Example. Let \(X_{1},X_{2},\cdots ,X_{n}\) be a random sample of size \(n\) from the distribution with p.d.f.
\[f(x;\theta )=\theta x^{\theta -1}\]
for \(0<x<1\) and \(0<\theta <\infty\). The expectation of \(X\) is
\[\mathbb{E}(X)=\int_{0}^{1} x\theta x^{\theta -1}dx=\frac{\theta}{\theta +1}.\]
We set the population mean equal to the sample mean and solve for \(\theta\). Therefore, we have
\[\bar{x}=\frac{\theta}{\theta +1}.\]
Solving for \(\theta\), we obtain the method of moments estimator
\[\widehat{\theta}=\frac{\bar{X}}{1-\bar{X}}.\]

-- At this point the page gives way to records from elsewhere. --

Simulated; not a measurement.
{"formula": "Ni2Rh2GeSi", "space_group": "Pmc2_1", "property": "orbital make-up of the electronic states", "method": {"name": "r²SCAN, with Löwdin's projections of the states", "program": "our DFT code", "known_error": "In our tests on 61 crystals, our DFT code and VASP agreed within 0.05 eV on a centre and 1 point on a share nine times in ten, but another choice of orbitals often changes a share by 10 to 60% of itself, and typically moves a centre by 0.1 eV, or by 0.3 for an early metal's d and 0.7 for a metal's p."}, "notes": ["Our DFT code projects the states on free atoms' orbitals, made orthogonal by Löwdin's method, and our own script averages over energy, so counts and shares are approximate.", "A shell's centre is the mean energy of the middle 80% of its filled states, over all its element's atoms, and its marks are the means around their 10% and 90% points. Its count includes its share of the bonds, so a formally empty shell has one too.", "Energies are from the Fermi level, and states are counted down to −12 eV, or −17 for Ge 4s, Ge 4p and Si 3p. A shell may have gaps between its marks, so its centre is a mean and needn't be a level. Weight in a distant band can pull a mark far out, and the centre too.", "Densities of states are of both spins, and are converged to about 5%, except beside narrow peaks and in dips. Those at the Fermi level are averaged over about 0.1 eV, so beside a steep edge they take in its tail.", "The rest of the states lies in shells that aren't named, such as most elements' outer s, or in no orbital, as between the atoms. Most metals' empty p shells aren't projected on, so their neighbours' counts and shares take in part of that weight."], "structure": {"cell": {"a": 3.685, "b": 7.076, "c": 5.689}, "sites": [["Ni", "2a", 0, 0.2001, 0], ["Ni", "2b", 0.5, 0.3135, 0.2862], ["Rh", "2a", 0, 0.4327, 0.6131], ["Rh", "2b", 0.5, 0.077, 0.6914], ["Ge", "2a", 0, 0.1223, 0.3971], ["Si", "2b", 0.5, 0.3774, 0.895]], "relaxed_in": "r²SCAN", "starting_structure": "a guess, made by putting other elements into another crystal's structure, and relaxing or resizing it with learned potentials"}, "values": {"filled_shells": {"Ni 3d": {"electrons_per_atom": 8.9, "centre_eV": -2.01, "lower_mark_eV": -4.1, "upper_mark_eV": -0.6}, "Rh 4d": {"electrons_per_atom": 8.4, "centre_eV": -2.71, "lower_mark_eV": -5.3, "upper_mark_eV": -0.6}, "Ge 4s": {"electrons_per_atom": 1.4, "centre_eV": -9.92, "lower_mark_eV": -11.3, "upper_mark_eV": -5.4}, "Ge 4p": {"electrons_per_atom": 2.9, "centre_eV": -4.49, "lower_mark_eV": -6.7, "upper_mark_eV": -1.8}, "Si 3p": {"electrons_per_atom": 2.8, "centre_eV": -4.64, "lower_mark_eV": -6.7, "upper_mark_eV": -1.9}}, "states_at_the_fermi_level_per_eV_per_atom": 0.65, "mean_states_per_eV_per_atom_in_ranges_from_the_fermi_level": {"−1.5 to 0 eV": 1.34, "−0.3 to 0 eV": 0.75, "0 to 0.3 eV": 0.4, "0 to 1.5 eV": 0.26}, "shares_at_the_fermi_level_percent": {"Rh 4d": 42, "Ni 3d": 38, "Ge 4p": 8, "Si 3p": 7, "Ge 4s": 1, "the rest": 6}, "states_at_the_fermi_level_per_eV_per_atom_of_its_element": {"Ni 3d": 0.73, "Rh 4d": 0.81, "Ge 4s": 0.037, "Ge 4p": 0.29, "Si 3p": 0.26}}, "ground_state": {"method": "r²SCAN", "program": "our DFT code", "energy_above_hull_meV_per_atom": 2, "magnetic_order": "none"}, "notes_on_the_results": {"notes": ["Within 1.5 eV of the Fermi level the density of states, per eV and atom and averaged over about 0.1 eV, is highest (2.20) at the lower end of that range. Within 1.5 eV of the Fermi level it is lowest (0.16) at +1.00 eV."]}, "run_times": {"this_property": ["Our DFT code, r²SCAN single point with density of states (12 atoms, 300 k-points, 2,160-point k-mesh for the density of states): 77 s on 16 vCPUs (AMD EPYC)."]}}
image, which thus wasn't climbing when the band ended. So that barrier is only that image's height, and may be no saddle's.", "On the route with the layers changing roles HSE06 has only a point at the r²SCAN+rVV10 top, and is much lower there. Its own top may lie elsewhere on that band and be higher, so that point can't show that this route is its easiest."]}, "run_times": ["tighter r²SCAN+rVV10 relaxations of the phases in our DFT code, 12 runs (96 atoms): 39 to 545 s each on 8 vCPUs (AMD EPYC, Intel Xeon).", "one route's r²SCAN+rVV10 relaxations and elastic bands in our DFT code, with starts and steps from PET-MAD, 4 runs (96 atoms): 540 to 1,126 s each on 8 vCPUs (AMD EPYC, Intel Xeon).", "a search for paths with PET-MAD, and its r²SCAN+rVV10 saddles in our DFT code, 2 runs (96 atoms): 633 to 1,821 s each on 16 vCPUs (AMD EPYC).", "r²SCAN+rVV10 single points in our DFT code, with a search for lower electronic states and Bader charges (96 atoms): 529 s on 16 vCPUs (AMD EPYC).", "the phases, bands and saddle relaxed again in r²SCAN, in our DFT code, with steps from PET-MAD (96 atoms): 1,381 s on 8 vCPUs (AMD EPYC).", "tighter r²SCAN relaxations of the phases in our DFT code (96 atoms): 220 s on 8 vCPUs (AMD EPYC).", "r²SCAN single points in our DFT code, with a search for lower electronic states (96 atoms): 358 s on 16 vCPUs (AMD EPYC).", "the phases, bands and saddle relaxed again in PBEsol, in our DFT code, with steps from PET-MAD (96 atoms): 1,511 s on 8 vCPUs (AMD EPYC).", "tighter PBEsol relaxations of the phases in our DFT code (96 atoms): 274 s on 8 vCPUs (Intel Xeon).", "PBEsol single points in our DFT code, with a search for lower electronic states (96 atoms): 95 s on 16 vCPUs (AMD EPYC).", "the phases, bands and saddle relaxed again in LDA, in our DFT code, with steps from PET-MAD (96 atoms): 2,261 s on 8 vCPUs (AMD EPYC).", "tighter LDA relaxations of the phases in our DFT code (96 atoms): 167 s on 8 vCPUs (Intel Xeon).", "LDA single points in our DFT code, with a search for lower electronic states (96 atoms): 319 s on 16 vCPUs (Intel Xeon).", "HSE06 single points in our DFT code, with a search for lower electronic states (96 atoms): 58 s on one H200.", "r²SCAN+rVV10 single points in our DFT code, with a search for lower electronic states and Berry phases (96 atoms): 846 s on 16 vCPUs (AMD EPYC).", "r²SCAN single points in our DFT code, with a search for lower electronic states and Berry phases (96 atoms): 1,266 s on 16 vCPUs (Intel Xeon).", "PBEsol single points in our DFT code, with a search for lower electronic states and Berry phases (96 atoms): 207 s on 16 vCPUs (AMD EPYC).", "LDA single points in our DFT code, with a search for lower electronic states and Berry phases (96 atoms): 523 s on 16 vCPUs (AMD EPYC).", "r²SCAN+rVV10 single points in our DFT code, with a search for lower electronic states, 3 runs (96 atoms): 90 to 139 s each on 16 vCPUs (AMD EPYC, Intel Xeon)."]}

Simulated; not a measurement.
{"formula": "Mg2InSbN4", "space_group": "Pmn2_1", "property": "Raman spectrum", "method": {"name": "harmonic modes at Γ, from force constants, Born charges and Raman tensors by perturbation theory in r²SCAN, with Placzek's formula for a powder's areas at 532 nm and 300 K, off resonance", "program": "The DFT code, with our own scripts for the modes, their symmetries and their areas", "known_error": "In our tests on 40 insulators, half of 110 measured Raman lines were met within 1.4%, and nine in ten within 7%; the line of largest area was the one that is measured strongest in 8 of 10 crystals (whose spectra we took from memory), and no efficiency was set against a measured one."}, "notes": ["Strongest means of largest area. Widths aren't calculated, and a narrow line may stand taller.", "Only a few kinds of bond are examined in naming a mode's motion, so it may also stretch others.", "Stability away from Γ wasn't calculated.", "The values leave out spin–orbit coupling.", "The remaining notes are on the crystal's structure and ground state.", "The gap in r²SCAN is typically 20 to 30% too narrow, by our tests."], "caution": "Some of these results are doubtful; see the notes after them.", "structure": {"cell": {"a": 6.831, "b": 5.943, "c": 5.486}, "sites": [["Mg", "4b", 0.2492, 0.167, 0], ["In", "2a", 0, 0.3351, 0.4989], ["Sb", "2a", 0, 0.6701, 0.9952], ["N", "2a", 0, 0.349, 0.1022], ["N", "2a", 0, 0.6779, 0.632], ["N", "4b", 0.2355, 0.8337, 0.1177]], "relaxed_in": "r²SCAN", "starting_structure": "a calculated one from the Alexandria database"}, "values": {"lines_allowed_by_symmetry": 45, "strongest_line_cm-1": 685, "strongest_line_percent_of_area": 31, "strongest_line_efficiency_1e-9_per_cm_per_sr": 400, "total_efficiency_1e-9_per_cm_per_sr": 1300, "lines": [{"frequency_cm-1": 90, "symmetry": "A2", "area_percent_of_strongest": 17, "kinetic_energy_and_motion": "In 56%, Sb 35%"}, {"frequency_cm-1": 117, "symmetry": "A1", "area_percent_of_strongest": 9, "kinetic_energy_and_motion": "In 85%"}, {"frequency_cm-1": 121, "symmetry": "B2", "area_percent_of_strongest": "<1", "kinetic_energy_and_motion": "In 69%, Sb 26%"}, {"frequency_cm-1": 137, "symmetry": "A1", "area_percent_of_strongest": 1, "kinetic_energy_and_motion": "Sb 79%"}, {"frequency_cm-1": 165, "symmetry": "B2", "area_percent_of_strongest": 1, "kinetic_energy_and_motion": "Sb 44%, In 39%"}, {"frequency_cm-1": 175, "symmetry": "B2", "area_percent_of_strongest": "<1", "kinetic_energy_and_motion": "Sb 48%, In 40%"}, {"frequency_cm-1": 178, "symmetry": "A2", "area_percent_of_strongest": 5, "kinetic_energy_and_motion": "Mg 66%, N 33%"}, {"frequency_cm-1": 181, "symmetry": "A1", "area_percent_of_strongest": 1, "kinetic_energy_and_motion": "In 61%, Sb 28%"}, {"frequency_cm-1": 183, "symmetry": "B1", "area_percent_of_strongest": 1, "kinetic_energy_and_motion": "In 53%, Mg 25%, N 15%"}, {"frequency_cm-1": 209, "symmetry": "A2", "area_percent_of_strongest": 1, "kinetic_energy_and_motion": "Sb 54%, In 35%"}, {"frequency_cm-1": 226, "symmetry": "B1", "area_percent_of_strongest": 2, "kinetic_energy_and_motion": "Mg 47%, Sb 34%, N 18%"}, {"frequency_cm-1": 240, "symmetry": "A2", "area_percent_of_strongest": "<1", "kinetic_energy_and_motion": "Mg 78%, N 20%"}, {"frequency_cm-1": 266, "symmetry": "A1", "area_percent_of_strongest": 3, "kinetic_energy_and_motion": "Mg 58%, Sb 25%, N 16%"}, {"frequency_cm-1": 281, "symmetry": "B1", "area_percent_of_strongest": "<1", "kinetic_energy_and_motion": "Mg 65%, N 16%"}, {"frequency_cm-1": 310, "symmetry": "A2", "area_percent_of_strongest": "<1", "kinetic_energy_and_motion": "Mg 87%"}, {"frequency_cm-1": 320, "symmetry": "B1", "area_percent_of_strongest": "<1", "kinetic_energy_and_motion": "Mg 89%"}, {"frequency_cm-1": 326, "symmetry": "B2", "area_percent_of_strongest": 1, "kinetic_energy_and_motion": "Mg 62%, N 19%, Sb 16%"}, {"frequency_cm-1": 348, "symmetry": "B2", "area_percent_of_strongest": "<1", "kinetic_energy_and_motion": "Mg 82%"}, {"frequency_cm-1": 348, "symmetry": "A1", "area_percent_of_strongest": 21, "kinetic_energy_and_motion": "Mg 72%"}, {"frequency_cm-1": 355, "symmetry": "A1", "area_percent_of_strongest": "<1", "kinetic_energy_and_motion": "Mg 91%"}, {"frequency_cm-1": 361, "symmetry": "B2", "area_percent_of_strongest": "<1", "kinetic_energy_and_motion": "Mg 82%"}, {"frequency_cm-1": 465, "symmetry": "A2", "area_percent_of_strongest": 7, "kinetic_energy_and_motion": "N 83%; stretches Mg–N"}, {"frequency_cm-1": 469, "symmetry": "B2", "area_percent_of_strongest": 1, "kinetic_energy_and_motion": "N 81%, Mg 17%; stretches Mg–N"}, {"frequency_cm-1": 469, "symmetry": "B1", "area_percent_of_strongest": "<1", "kinetic_energy_and_motion": "N 97%; stretches Mg–N"}, {"frequency_cm-1": 473, "symmetry": "A1", "area_percent_of_strongest": 10, "kinetic_energy_and_motion": "N 73%, Mg 24%; stretches Mg–N"}, {"frequency_cm-1": 481, "symmetry": "A2", "area_percent_of_strongest": "<1", "kinetic_energy_and_motion": "N 76%, Mg 22%; stretches Mg–N"}, {"frequency_cm-1": 487, "symmetry": "A1", "area_percent_of_strongest": 14, "kinetic_energy_and_motion": "N 82%, Mg 15%; stretches Mg–N"}, {"frequency_cm-1": 495, "symmetry": "B1", "area_percent_of_strongest": "<1", "kinetic_energy_and_motion": "N 78%, Mg 21%; stretches Mg–N"}, {"frequency_cm-1": 505, "symmetry": "B1", "area_percent_of_strongest": 3, "kinetic_energy_and_motion": "N 79%, Mg 18%; stretches Mg–N"}, {"frequency_cm-1": 505, "symmetry": "A2", "area_percent_of_strongest": 5, "kinetic_energy_and_motion": "N 78%, Mg 21%; stretches Mg–N"}, {"frequency_cm-1": 509, "symmetry": "B2", "area_percent_of_strongest": 3, "kinetic_energy_and_motion": "N 82%, Mg 15%; stretches Mg–N"}, {"frequency_cm-1": 517, "symmetry": "A1", "area_percent_of_strongest": 14, "kinetic_energy_and_motion": "N 92%"}, {"frequency_cm-1": 517, "symmetry": "B2", "area_percent_of_strongest": 1, "kinetic_energy_and_motion": "N 93%"}, {"frequency_cm-1": 534, "symmetry": "B1", "area_percent_of_strongest": "<1", "kinetic_energy_and_motion": "N 83%, Mg 17%; stretches Mg–N"}, {"frequency_cm-1": 551, "symmetry": "B2", "area_percent_of_strongest": 1, "kinetic_energy_and_motion": "N 91%"}, {"frequency_cm-1": 558, "symmetry": "A1", "area_percent_of_strongest": 12, "kinetic_energy_and_motion": "N 95%"}, {"frequency_cm-1": 560, "symmetry": "A2", "area_percent_of_strongest": "<1", "kinetic_energy_and_motion": "N 88%; stretches Mg–N"}, {"frequency_cm-1": 641, "symmetry": "B1", "area_percent_of_strongest": 4, "kinetic_energy_and_motion": "N 91%; stretches Sb–N"}, {"frequency_cm-1": 646, "symmetry": "A2", "area_percent_of_strongest": 19, "kinetic_energy_and_motion": "N 91%; stretches Sb–N"}, {"frequency_cm-1": 652, "symmetry": "A1", "area_percent_of_strongest": 12, "kinetic_energy_and_motion": "N 92%; stretches Sb–N"}, {"frequency_cm-1": 659, "symmetry": "B2", "area_percent_of_strongest": 8, "kinetic_energy_and_motion": "N 93%; stretches Sb–N"}, {"frequency_cm-1": 662, "symmetry": "A1", "area_percent_of_strongest": 26, "kinetic_energy_and_motion": "N 94%; stretches Sb–N"}, {"frequency_cm-1": 676, "symmetry": "B2", "area_percent_of_strongest": 8, "kinetic_energy_and_motion": "N 95%; stretches Sb–N"}, {"frequency_cm-1": 685, "symmetry": "A1", "area_percent_of_strongest": 100, "kinetic_energy_and_motion": "N 99%; stretches Sb–N"}, {"frequency_cm-1": 708, "symmetry": "B2", "area_percent_of_strongest": 3, "kinetic_energy_and_motion": "N 94%; stretches Sb–N"}], "optical_modes_by_where_symmetry_allows_them": {"Raman": "10A2", "Raman and infrared": "13A1 + 9B1 + 13B2"}, "mean_electronic_permittivity": 5.46}, "ground_state": {"method": "r²SCAN", "program": "dft", "energy_above_hull_meV_per_atom": 7, "magnetic_order": "none"}, "notes_on_the_results": {"notes": ["In the vibration at 685 cm⁻¹, with the largest move of an atom taken as 0.1 Å, the first-order changes of length include +0.03 to +0.10 Å for Sb–N (1.99 to 2.00 Å long), −0.04 to −0.01 Å for Mg–N (2.08 to 2.10 Å long, and changing most at 2.09) and −0.04 to 0.00 Å for In–N (2.16 to 2.18 Å long).", "With a least direct gap of only 1.54 eV in r²SCAN, the Raman strengths are rough, and in our test a gap of 1.2 eV gave ZnO the wrong strongest line. They grow fast as a gap narrows, so any error in the gap shows in them, and a laser of 2.33 eV that is near the real gap, or above it, gives other strengths, by resonance.", "Polar modes are given at their transverse frequencies, with only the Raman area that is scattered within about 15 cm⁻¹ of those. Their longitudinal and oblique waves scatter at other frequencies, up to 736 cm⁻¹, and are left out of the lines, the total and the shares."]}, "run_times": {"this_property": ["r²SCAN DFPT Γ-point phonons, permittivity and Born charges with their ground state (16 atoms, 72 k-points, 336-point k-mesh for the density and further k-points of its own for the field's response): 2.9 min on 16 vCPUs (AMD EPYC).", "r²SCAN DFPT Raman tensors and χ⁽²⁾ with their ground state (16 atoms, 80 k-points, 648-point k-mesh for the density and further k-points of its own for the field's response): 7.8 min on 16 vCPUs (AMD EPYC).", "Together these used 2.8 vCPU-hours."]}}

Therefore, an estimate of \(\theta\) by the method of moments is \(\bar{x}/(1-\bar{x})\). \(\sharp\)
Example. Let the distribution of \(X\) is \(N(\mu ,\sigma^{2})\). Then
\[\mathbb{E}(X)=\mu\mbox{ and }\mathbb{E}(X^{2})=\sigma^{2}+\mu^{2}.\]
Given a random sample of size \(n\). the first two moments are given by
\[m_{1}=\frac{1}{n}\sum_{i=1}^{n} x_{i}\mbox{ and }m_{2}=\frac{1}{n}\sum_{i=1}^{n} x_{i}^{2}.\]
We set \(m_{1}=\mathbb{E}(X)\) and \(m_{2}=\mathbb{E}(X^{2})\). Solving for \(\mu\) and \(\sigma^{2}\), we obtain
\[\frac{1}{n}\sum_{i=1}^{n} x_{i}=\mu\]
and
\[\frac{1}{n}\sum_{i=1}^{n} x_{i}^{2}=\sigma^{2}+\mu^{2}.\]
The first moment equation yields \(\bar{x}\) as the estimate of \(\mu\). Replacing \(\mu^{2}\) with \(\bar{x}^{2}\) in the second equation and solving for \(\sigma^{2}\), we obtain
\[\frac{1}{n}\sum_{i=1}^{n} x_{i}^{2}-\bar{x}^{2}=\sum_{i=1}^{n}\frac{(x_{i}-\bar{x})^{2}}{n}.\]
for the solution of \(\sigma^{2}\). Therefore, the method of moment estimators for \(\mu\) and \(\sigma^{2}\) are \(\widehat{\mu}=\bar{X}\) and \(\widehat{\sigma}^{2}=(n-1)S^{2}/n\).
\begin{equation}{\label{c}}\tag{C}\mbox{}\end{equation}
Sufficient Statistics and Unbiased Point Estimators.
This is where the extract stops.